** Problem **
Reply with exactly the lines from the one that contains "[LAK] cubic zirconia" through the last line of the records below, and with no other lines.

Dataset excerpts
First-principles data

[GGA-PBE] Ti₃Hf₂C₂N₃ (space group #160), (0001)-plane biaxial strain: +1.2%: out-of-plane strain ε⊥ for the (0001) orientation = -0.647 %
[PET-OMat-S (machine-learned potential)] TiY₂Ge₂ (space group #127) (remark: without LO-TO splitting): highest Γ-point phonon frequency = 210 1/cm
[GGA-PBEsol] HfWN2 (space group P-6m2): mean atomic volume = 10.6 Å³/atom
[GGA-PBEsol] InAlS3 (space group R-3): ΔEf = -0.85 eV per atom
[GGA-PBEsol] FeTaO₂S₂ (space group #10), cell parameters taken from FeTaO₂Se₂: density of electronic states g(E) within roughly 0.4 eV on either side of the Fermi level = 0.477 states/eV per atom, spin polarisation of the electronic states near the Fermi level = -22.77 %, maximum spin magnetic moment on a single atom = 3.209 Bohr magnetons
[PET-MAD-S 1.6 (machine-learned potential)] Ga8P3As3Sb2 (space group Pm) (remark: without LO-TO splitting): highest Γ-point phonon frequency = 360 1/cm
[RPBE+D3] wurtzite CdS (space group P63mc): calculated direct band gap = 1.282 eV [observed: band gap 2.4 eV (295 K)]
[GGA-PBE] Fe2O3 (space group R-3c), +1% uniaxial strain along [11-20]: mean transverse strain ε_trans = -0.473 %
[SevenNet-0 (machine-learned potential)] LiNi₃Cu₃Sn (space group #38): bulk modulus = 133 GPa
[GGA-PBE] molybdenum triselenide (space group #221): ΔEf = 0.14 eV per atom
[r2SCAN+D4] ordered Na₀.₅Li₀.₅Te (space group #194): calculated band gap = 0.26 eV
[AM05] TiWAl2Co2 (space group P-4m2): net magnetic moment μ = 0.00 Bohr magnetons per atom
[GFN1-xTB (tight binding)] ordered Sn₀.₂₅Si₀.₂₅Ge₀.₅ (space group #25), under 4 GPa pressure (remark: without LO-TO splitting): highest Γ-point phonon frequency = 369 1/cm
[r²SCAN] Ge3SnO8 (space group C2/m): theoretical density = 6.425 g/cc, mean nearest-neighbour distance = 1.903 Å, lattice parameter a = 8.958 Å, lattice parameter b = 5.939 Å, c-axis lattice parameter = 4.514 Å, cell angle beta (conventional cell) = 90.81 degrees
[GGA-PBE] TaN (space group P63/mmc) (remark: doubtful: it includes the strain energy of another functional's geometry): ΔEf = -0.91 eV per atom [observed: TaN (phase not stated): formation enthalpy -252.3 kJ/mol (298 K)]
[GGA-PBEsol] NiVN2Br2 (space group P-6m2), on the lattice of FeVN2Br2: net magnetic moment μ = 0.40 Bohr magnetons per atom
[GGA-PBEsol] lithium tungstate (space group #227), (001)-plane biaxial strain: +2.4%: theoretical density = 5.648 g/cc, mean nearest-neighbour distance = 1.875 Å, shortest O–neighbor distance in the first coordination shell = 1.797 Å, d_max from O to its first coordination shell = 1.797 Å, out-of-plane strain ε⊥ for the (001) orientation = -2.254 %
[PET-MAD-S 1.6 (machine-learned potential)] rock-salt ScN (space group Fm-3m): mean atomic volume = 11.2 Å³/atom [observed: volume 11.46 Å³/atom (diffraction)]
[PBE+D3(BJ)] hexagonal close-packed aluminum: density of electronic states g(E) within roughly 0.2 eV on either side of the Fermi level = 0.401 states/eV per atom, average Fermi velocity = 14.77 10⁵ m/s
[rVV10] PbMgSeTe (space group #160): ΔEf = -0.66 eV per atom
[r²SCAN] ordered Ga₀.₅Al₀.₅BN₂ (space group #38): directionally averaged hole effective mass (harmonic mean) = 0.617 m_0
[DFT-LDA] cubic lead hafnate, under 6 GPa pressure: effective mass of electrons = 0.26 m_0
[MACE-MPA-0 (machine-learned potential)] PtNi5Ge2Si4 (space group Pm), +3% biaxial strain in the (010) plane, other dimensions held: strain energy Es = 24.35 meV/atom, mean in-plane stress (negative in compression) = 9.216 GPa
[LAK] Li₃In (space group #225), +3% [110] uniaxial strain: calculated band gap = 0.00 eV
[revPBE] ordered Mg₀.₅Zn₀.₅O (space group #156), (0001)-plane biaxial strain: +1%: mean atomic volume = 12.7 Å³/atom
[PET-OMat-S (machine-learned potential)] ThAl₄C₄ (space group #87): stiffness matrix element C44 = 77.89 GPa, Poisson's ratio (Voigt–Reuss–Hill average) = 0.247, longitudinal wave speed cL in a polycrystal = 7.055 km s⁻¹, polycrystalline shear wave velocity = 4.087 km s⁻¹, θD from elastic constants = 579.2 K
[r2SCAN+rVV10] GeSSe (space group #156): bulk modulus = 41 GPa
[GGA-PBE] InSbTe₃, 2D slab, biaxially strained in plane by +0.8%: calculated direct band gap = 1.034 eV
[LAK] cubic zirconia (space group #225): effective mass of electrons = 0.92 m_0
[GFN1-xTB (tight binding)] zinc blende gallium nitride, (001)-plane biaxial strain: +3%: strain energy Es = 10.41 meV/atom, mean in-plane stress (negative in compression) = 4.192 GPa
[rev-vdW-DF2] CdSnSTe (space group #38): calculated band gap = 0.00 eV
[GGA-PBE] Ba₂PbSn₃O₉ (space group #123): bulk modulus = 138 GPa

** Solution to this exercise **
[LAK] cubic zirconia (space group #225): effective mass of electrons = 0.92 m_0
[GFN1-xTB (tight binding)] zinc blende gallium nitride, (001)-plane biaxial strain: +3%: strain energy Es = 10.41 meV/atom, mean in-plane stress (negative in compression) = 4.192 GPa
[rev-vdW-DF2] CdSnSTe (space group #38): calculated band gap = 0.00 eV
[GGA-PBE] Ba₂PbSn₃O₉ (space group #123): bulk modulus = 138 GPa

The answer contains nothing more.